Plagiarism or Inspiration? How Do We Know the Difference?

Is there a fine line between them?

Plagiarism or Inspiration?

Plagiarism or Inspiration? How do we define the difference?

Did you read Grapes of Wrath  in school? What about Of Mice and Men? I know I even got to teach Of Mice and Men  to my 9th graders. And I have to say, as much as many of them complained, it was actually one of my favorite texts to teach.

Steinbeck has a complex reputation in our literary canon. His books continue to reign on assigned reading lists, but people also tend to have extremely strong love/hate reactions to him. Perhaps, this is because he truly was a very complicated and controversial figure in life.

One of the thornier topics he encountered during his popularity was the source of his inspiration for The Grapes of Wrath. Few will ever forget that scene where Rose Sharon uses the breast milk from her stillborn baby to save the life of a starving man. But was this profoundly moving scene the fruit of Steinbeck’s imagination?

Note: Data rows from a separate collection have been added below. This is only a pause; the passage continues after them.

Relaxed structures: P-3m1 MgBr2(0001) on P63/mmc MoTe2(0001)

12 cells of MgBr2(0001) on 13 of MoTe2(0001), with [1-100] along [7-5-20]; the film is strained by −3.5% and −3.5% in the plane and +2.8% along its normal. The learned potential PET-MAD placed the film on the substrate, for up to three pairs of terminations. DFT then relaxed up to 6 Å on each side of the interface, with the rest of the substrate held and the rest of the film rigid, and the same atoms of each slab alone.

The interface (72 Br, 36 Mg, 52 Mo and 104 Te atoms), relaxed in r2SCAN+rVV10:
264
Lattice="-3.5458 12.2831 0 -8.8645 -9.2123 0 0 0 57.6" pbc="T T F"
Te -8.87 -5.118 6.642
Te -5.324 -5.118 6.642
Te -10.642 -2.047 6.642
Te -7.097 -2.047 6.642
Te -3.551 -2.047 6.642
Te -8.87 1.024 6.642
Te -5.324 1.024 6.642
Te -1.778 1.024 6.642
Te -10.642 4.094 6.642
Te -7.097 4.094 6.642
Te -3.551 4.094 6.642
Te -5.324 7.165 6.642
Te -3.551 10.236 6.642
Mo -8.871 -7.164 8.432
Mo -7.099 -4.094 8.432
Mo -8.871 -1.023 8.432
Mo -5.326 -1.023 8.432
Mo -1.78 -1.023 8.432
Mo -10.644 2.048 8.432
Mo -7.099 2.048 8.432
Mo -3.553 2.048 8.432
Mo -8.872 5.119 8.432
Mo -5.326 5.119 8.432
Mo -1.78 5.119 8.432
Mo -7.099 8.19 8.432
Mo -3.553 8.19 8.432
Te -8.87 -5.118 10.226
Te -5.325 -5.118 10.226
Te -10.643 -2.047 10.226
Te -7.098 -2.047 10.226
Te -3.552 -2.047 10.226
Te -8.87 1.024 10.226
Te -5.325 1.023 10.226
Te -1.779 1.024 10.226
Te -10.643 4.094 10.226
Te -7.098 4.094 10.226
Te -3.552 4.094 10.226
Te -5.325 7.165 10.226
Te -3.552 10.236 10.226
Te -8.865 -7.165 13.704
Te -7.092 -4.094 13.704
Te -8.865 -1.024 13.704
Te -5.319 -1.024 13.704
Te -1.773 -1.024 13.704
Te -10.638 2.047 13.704
Te -7.092 2.047 13.704
Te -3.546 2.047 13.704
Te -8.865 5.118 13.704
Te -5.319 5.118 13.704
Te -1.773 5.118 13.704
Te -7.092 8.189 13.704
Te -3.546 8.189 13.704
Mo -8.865 -5.118 15.499
Mo -5.319 -5.118 15.499
Mo -10.637 -2.047 15.499
Mo -7.092 -2.047 15.499
Mo -3.546 -2.047 15.499
Mo -8.865 1.024 15.499
Mo -5.319 1.024 15.499
Mo -1.773 1.024 15.499
Mo -10.637 4.094 15.499
Mo -7.092 4.094 15.499
Mo -3.546 4.094 15.499
Mo -5.319 7.165 15.499
Mo -3.546 10.236 15.499
Te -8.865 -7.165 17.294
Te -7.092 -4.094 17.294
Te -8.865 -1.024 17.294
Te -5.319 -1.024 17.294
Te -1.773 -1.024 17.294
Te -10.638 2.047 17.294
Te -7.092 2.047 17.294
Te -3.546 2.047 17.294
Te -8.865 5.118 17.294
Te -5.319 5.118 17.294
Te -1.773 5.118 17.294
Te -7.092 8.189 17.294
Te -3.546 8.189 17.294
Te -8.865 -5.118 20.823
Te -5.319 -5.118 20.823
Te -10.637 -2.047 20.823
Te -7.092 -2.047 20.823
Te -3.546 -2.047 20.823
Te -8.865 1.024 20.823
Te -5.319 1.024 20.823
Te -1.773 1.024 20.823
Te -10.637 4.094 20.823
Te -7.092 4.094 20.823
Te -3.546 4.094 20.823
Te -5.319 7.165 20.823
Te -3.546 10.236 20.823
Mo -8.865 -7.165 22.619
Mo -7.092 -4.094 22.619
Mo -8.865 -1.024 22.619
Mo -5.319 -1.024 22.619
Mo -1.773 -1.024 22.619
Mo -10.638 2.047 22.619
Mo -7.092 2.047 22.619
Mo -3.546 2.047 22.619
Mo -8.865 5.118 22.619
Mo -5.319 5.118 22.619
Mo -1.773 5.118 22.619
Mo -7.092 8.189 22.619
Mo -3.546 8.189 22.619
Te -8.865 -5.118 24.414
Te -5.319 -5.118 24.414
Te -10.637 -2.047 24.414
Te -7.092 -2.047 24.414
Te -3.546 -2.047 24.414
Te -8.865 1.024 24.414
Te -5.319 1.024 24.414
Te -1.773 1.024 24.414
Te -10.637 4.094 24.414
Te -7.092 4.094 24.414
Te -3.546 4.094 24.414
Te -5.319 7.165 24.414
Te -3.546 10.236 24.414
Te -8.857 -7.171 27.866
Te -7.076 -4.094 27.873
Te -8.854 -1.019 27.879
Te -5.319 -1.021 27.876
Te -1.776 -1.029 27.872
Te -10.633 2.04 27.877
Te -7.092 2.052 27.878
Te -3.549 2.054 27.867
Te -8.856 5.114 27.875
Te -5.315 5.129 27.874
Te -1.76 5.127 27.868
Te -7.087 8.189 27.877
Te -3.539 8.193 27.877
Mo -8.852 -5.121 29.654
Mo -5.308 -5.124 29.669
Mo -10.627 -2.039 29.667
Mo -7.085 -2.05 29.671
Mo -3.55 -2.047 29.669
Mo -8.859 1.025 29.675
Mo -5.319 1.029 29.666
Mo -1.776 1.024 29.653
Mo -10.63 4.087 29.663
Mo -7.081 4.099 29.67
Mo -3.537 4.107 29.656
Mo -5.312 7.174 29.671
Mo -3.547 10.238 29.669
Te -8.865 -7.173 31.436
Te -3.542 2.062 31.439
Te -1.753 5.119 31.441
Te -7.081 -4.107 31.453
Te -8.852 -1.025 31.465
Te -5.319 -1.016 31.461
Te -1.784 -1.017 31.451
Te -10.642 2.044 31.461
Te -7.086 2.056 31.463
Te -8.86 5.109 31.459
Te -5.303 5.13 31.457
Te -7.088 8.19 31.466
Te -3.537 8.194 31.462
Br -7.808 -3.138 35.138
Br -4.232 -2.121 35.117
Br -10.455 -0.581 35.124
Br -6.897 0.43 35.125
Br -9.552 3.012 35.131
Br -6.013 4.004 35.131
Br -8.681 6.592 35.117
Br -5.13 7.598 35.109
Br -4.223 11.198 35.141
Br -8.677 -6.71 35.174
Br -3.34 1.45 35.168
Br -2.486 5.033 35.163
Mg -9.272 -4.672 36.711
Mg -5.721 -3.652 36.664
Mg -8.384 -1.094 36.673
Mg -4.831 -0.083 36.681
Mg -1.279 0.95 36.715
Mg -11.031 1.468 36.676
Mg -7.489 2.482 36.674
Mg -3.951 3.502 36.705
Mg -10.145 5.054 36.686
Mg -6.607 6.068 36.657
Mg -3.069 7.095 36.675
Mg -5.715 9.649 36.662
Br -7.189 -5.18 38.233
Br -9.865 -2.619 38.232
Br -6.311 -1.611 38.218
Br -2.762 -0.599 38.232
Br -8.967 0.951 38.219
Br -5.43 1.963 38.232
Br -11.614 3.509 38.239
Br -8.077 4.537 38.217
Br -4.549 5.561 38.224
Br -7.195 8.115 38.206
Br -3.652 9.14 38.216
Br -1.881 2.998 38.258
Br -8.673 -6.728 41.526
Br -7.787 -3.145 41.526
Br -4.241 -2.122 41.526
Br -10.446 -0.586 41.526
Br -6.9 0.437 41.526
Br -3.354 1.461 41.526
Br -9.559 2.996 41.526
Br -6.014 4.02 41.526
Br -2.468 5.043 41.526
Br -8.673 6.579 41.526
Br -5.127 7.602 41.526
Br -4.241 11.185 41.526
Mg -9.265 -4.681 43.071
Mg -5.719 -3.657 43.071
Mg -8.378 -1.098 43.071
Mg -4.832 -0.075 43.071
Mg -1.287 0.949 43.071
Mg -11.038 1.461 43.071
Mg -7.492 2.484 43.071
Mg -3.946 3.508 43.071
Mg -10.151 5.043 43.071
Mg -6.605 6.067 43.071
Mg -3.06 7.09 43.071
Mg -5.719 9.649 43.071
Br -7.196 -5.192 44.615
Br -9.855 -2.633 44.615
Br -6.31 -1.61 44.615
Br -2.764 -0.586 44.615
Br -8.969 0.949 44.615
Br -5.423 1.973 44.615
Br -1.877 2.997 44.615
Br -11.628 3.508 44.615
Br -8.082 4.532 44.615
Br -4.537 5.556 44.615
Br -7.196 8.114 44.615
Br -3.65 9.138 44.615
Br -8.671 -6.726 47.924
Br -7.785 -3.144 47.924
Br -4.239 -2.12 47.924
Br -10.444 -0.585 47.924
Br -6.898 0.439 47.924
Br -3.353 1.463 47.924
Br -9.558 2.998 47.924
Br -6.012 4.022 47.924
Br -2.466 5.045 47.924
Br -8.671 6.581 47.924
Br -5.125 7.604 47.924
Br -4.239 11.187 47.924
Mg -9.263 -4.677 49.468
Mg -5.717 -3.653 49.468
Mg -8.377 -1.094 49.468
Mg -4.831 -0.07 49.468
Mg -1.285 0.953 49.468
Mg -11.036 1.465 49.468
Mg -7.49 2.488 49.468
Mg -3.944 3.512 49.468
Mg -10.149 5.047 49.468
Mg -6.604 6.071 49.468
Mg -3.058 7.095 49.468
Mg -5.717 9.654 49.468
Br -7.195 -5.19 51.02
Br -9.854 -2.631 51.02
Br -6.309 -1.608 51.02
Br -2.763 -0.584 51.02
Br -8.968 0.951 51.02
Br -5.422 1.975 51.02
Br -1.876 2.998 51.02
Br -11.627 3.51 51.02
Br -8.082 4.534 51.02
Br -4.536 5.557 51.02
Br -7.195 8.116 51.02
Br -3.649 9.14 51.02

The strained slab of P-3m1 MgBr2(0001) alone (72 Br and 36 Mg atoms), relaxed in r2SCAN+rVV10:
108
Lattice="-3.5458 12.2831 0 -8.8645 -9.2123 0 0 0 30.24" pbc="T T F"
Br -8.672 -6.728 7.179
Br -7.788 -3.144 7.178
Br -4.24 -2.122 7.178
Br -10.445 -0.586 7.178
Br -6.899 0.437 7.177
Br -3.353 1.462 7.179
Br -9.558 2.998 7.178
Br -6.013 4.02 7.177
Br -2.468 5.044 7.178
Br -8.674 6.58 7.178
Br -5.127 7.603 7.178
Br -4.241 11.187 7.178
Mg -9.265 -4.678 8.73
Mg -5.72 -3.653 8.729
Mg -8.378 -1.095 8.73
Mg -4.831 -0.072 8.728
Mg -1.286 0.952 8.731
Mg -11.038 1.464 8.728
Mg -7.491 2.487 8.727
Mg -3.946 3.511 8.731
Mg -10.151 5.046 8.73
Mg -6.606 6.069 8.728
Mg -3.058 7.093 8.728
Mg -5.718 9.652 8.73
Br -7.195 -5.192 10.271
Br -9.854 -2.634 10.273
Br -6.307 -1.609 10.272
Br -2.762 -0.586 10.273
Br -8.967 0.95 10.27
Br -5.422 1.971 10.272
Br -1.875 2.997 10.274
Br -11.627 3.508 10.273
Br -8.08 4.531 10.272
Br -4.536 5.556 10.272
Br -7.195 8.114 10.271
Br -3.648 9.137 10.271
Br -8.671 -6.73 13.569
Br -7.785 -3.147 13.569
Br -4.239 -2.123 13.569
Br -10.444 -0.588 13.569
Br -6.898 0.436 13.569
Br -3.353 1.459 13.569
Br -9.558 2.995 13.569
Br -6.012 4.018 13.569
Br -2.466 5.042 13.569
Br -8.671 6.577 13.569
Br -5.126 7.601 13.569
Br -4.239 11.183 13.569
Mg -9.263 -4.682 15.114
Mg -5.717 -3.659 15.114
Mg -8.377 -1.1 15.114
Mg -4.831 -0.076 15.114
Mg -1.285 0.947 15.114
Mg -11.036 1.459 15.114
Mg -7.49 2.483 15.114
Mg -3.944 3.506 15.114
Mg -10.15 5.042 15.114
Mg -6.604 6.065 15.114
Mg -3.058 7.089 15.114
Mg -5.717 9.648 15.114
Br -7.194 -5.194 16.658
Br -9.854 -2.635 16.658
Br -6.308 -1.611 16.658
Br -2.762 -0.588 16.658
Br -8.967 0.948 16.658
Br -5.421 1.971 16.658
Br -1.876 2.995 16.658
Br -11.627 3.507 16.658
Br -8.081 4.53 16.658
Br -4.535 5.554 16.658
Br -7.194 8.113 16.658
Br -3.649 9.136 16.658
Br -8.669 -6.728 19.966
Br -7.783 -3.145 19.966
Br -4.237 -2.122 19.966
Br -10.442 -0.586 19.966
Br -6.897 0.438 19.966
Br -3.351 1.461 19.966
Br -9.556 2.996 19.966
Br -6.01 4.02 19.966
Br -2.464 5.044 19.966
Br -8.669 6.579 19.966
Br -5.124 7.603 19.966
Br -4.237 11.185 19.966
Mg -9.261 -4.678 21.51
Mg -5.715 -3.655 21.51
Mg -8.375 -1.096 21.51
Mg -4.829 -0.072 21.51
Mg -1.283 0.952 21.51
Mg -11.034 1.463 21.51
Mg -7.488 2.487 21.51
Mg -3.943 3.51 21.51
Mg -10.148 5.046 21.51
Mg -6.602 6.069 21.51
Mg -3.056 7.093 21.51
Mg -5.715 9.652 21.51
Br -7.193 -5.192 23.063
Br -9.853 -2.633 23.063
Br -6.307 -1.609 23.063
Br -2.761 -0.586 23.063
Br -8.966 0.95 23.063
Br -5.42 1.973 23.063
Br -1.875 2.997 23.063
Br -11.626 3.509 23.063
Br -8.08 4.532 23.063
Br -4.534 5.556 23.063
Br -7.193 8.115 23.063
Br -3.647 9.138 23.063
Relaxed structures: amorphous SiO2/HfO2 with an oxide layer of 75% Ra and 25% Ca

Each slab has the added oxide between SiO2 below and HfO2 above. Learned potentials melted, quenched and relaxed it. DFT then relaxed only its middle, for up to 12 steps.

A slab (Ca2Hf24O104Ra6Si24), relaxed in r2SCAN:
160
Lattice="10.5 0 0 0 10.5 0 0 0 30" pbc="T T F"
O 10.183 8.895 5.301
O 0.717 1.18 5.524
O 9.416 6.224 5.572
O 10.373 3.712 5.65
O 7.665 4.291 5.922
O 4.187 0.811 6.019
Si 0.645 10.102 5.996
O 5.076 3.48 6.064
Si 9.2 7.764 6.067
O 7.568 8.087 6.121
O 2.51 2.918 6.201
Si 9.216 4.729 6.226
O 2.205 9.547 6.152
Si 0.905 2.618 6.327
O 4.89 8.663 6.474
Si 3.995 2.358 6.593
O 5.842 6.102 6.631
Si 6.223 4.49 6.67
Si 3.746 9.859 6.693
Si 6.169 7.696 6.93
O 10.27 10.38 7.33
O 9.73 7.758 7.602
O 0.59 2.769 7.947
O 9.373 4.705 7.856
O 4.166 2.169 8.213
O 6.368 3.982 8.198
O 8.122 1.838 8.345
Si 9.988 9.17 8.343
O 3.679 10.112 8.313
O 6.127 0.39 8.495
O 6.428 7.874 8.553
Si 10.389 3.931 8.869
Si 7.664 0.396 9.039
Si 4.596 0.791 8.976
O 0.977 9.071 8.964
O 8.571 9.499 9.02
O 1.143 4.724 9.508
Si 5.593 4.459 9.619
O 3.945 4.485 9.696
Si 7.889 2.648 9.788
O 2.59 6.829 9.803
O 9.327 3.381 10.029
O 5.956 5.93 10.146
Si 6.119 7.543 10.104
Si 1.762 8.194 10.183
Si 2.53 5.225 10.254
O 6.562 3.371 10.447
O 4.414 0.702 10.537
O 4.882 8.486 10.467
O 7.867 1.133 10.562
O 2.592 9.324 10.989
O 0.664 7.61 11.229
O 7.285 7.861 11.155
Si 4.172 9.725 11.277
Ca 10.232 1.187 11.549
O 9.284 9.379 11.774
O 0.99 2.831 11.887
O 2.452 4.983 11.857
Si 10.351 8.29 12.437
Si 8.011 8.466 12.474
O 4.686 9.919 12.718
Si 1.872 3.729 12.843
O 9.156 7.348 13.026
O 3.179 2.896 13.438
O 0.781 9.026 13.523
O 9.795 0.819 13.597
O 7.228 9.105 13.661
Ra 6.821 1.337 13.872
O 1.917 0.674 14.206
O 1.108 4.308 14.203
Si 0.432 10.498 14.334
Si 3.011 1.812 14.684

Smithsonian Magazine  published an interesting piece a few years back about another author named Sanora Babb who published about the Dust Bowl. What was interesting about the piece was the mention of the copious notes Babb took during her firsthand interviews with migrant workers. These notes were shared with Steinbeck by the same editor who published both of their stories. In those notes- there was a scene with a stillborn baby and a mother sharing her breast milk.

This begs the question- what actually is considered plagiarism when it comes to authors’ inspiration?

I had a conversation about this recently with a book club I visited. We asked if any new story could ever entirely be new? Or ever told exactly the same way? Think on it- how many World War II historical fiction books are out there? How many authors inspired by the same chilling photograph or event in history?

Now think on eyewitness accounts in court. Do any two witnesses ever retell the same event exactly the same way or do each bring their own unique perspective to the retelling?

Kristin Hannah admits in interviews that the inspiration for her novel The Four Winds came from her love of Steinbeck. She wanted to write an updated version of his classic story. And although the books have similar themes and elements, I’d say she succeeded in telling her own unique story.

Perhaps there needs to be some grace given in storytelling. Although the word plagiarism is defined as taking of someone else’s words or ideas, I’d say it is very difficult to prove from where ideas originate or what happens after the same inspirational idea strikes.

I mean, if we were truly to take that definition at face value, couldn’t we potentially argue that every love triangle, natural disaster or genre-based trope is an idea born from someone else?

What are your thoughts on this topic?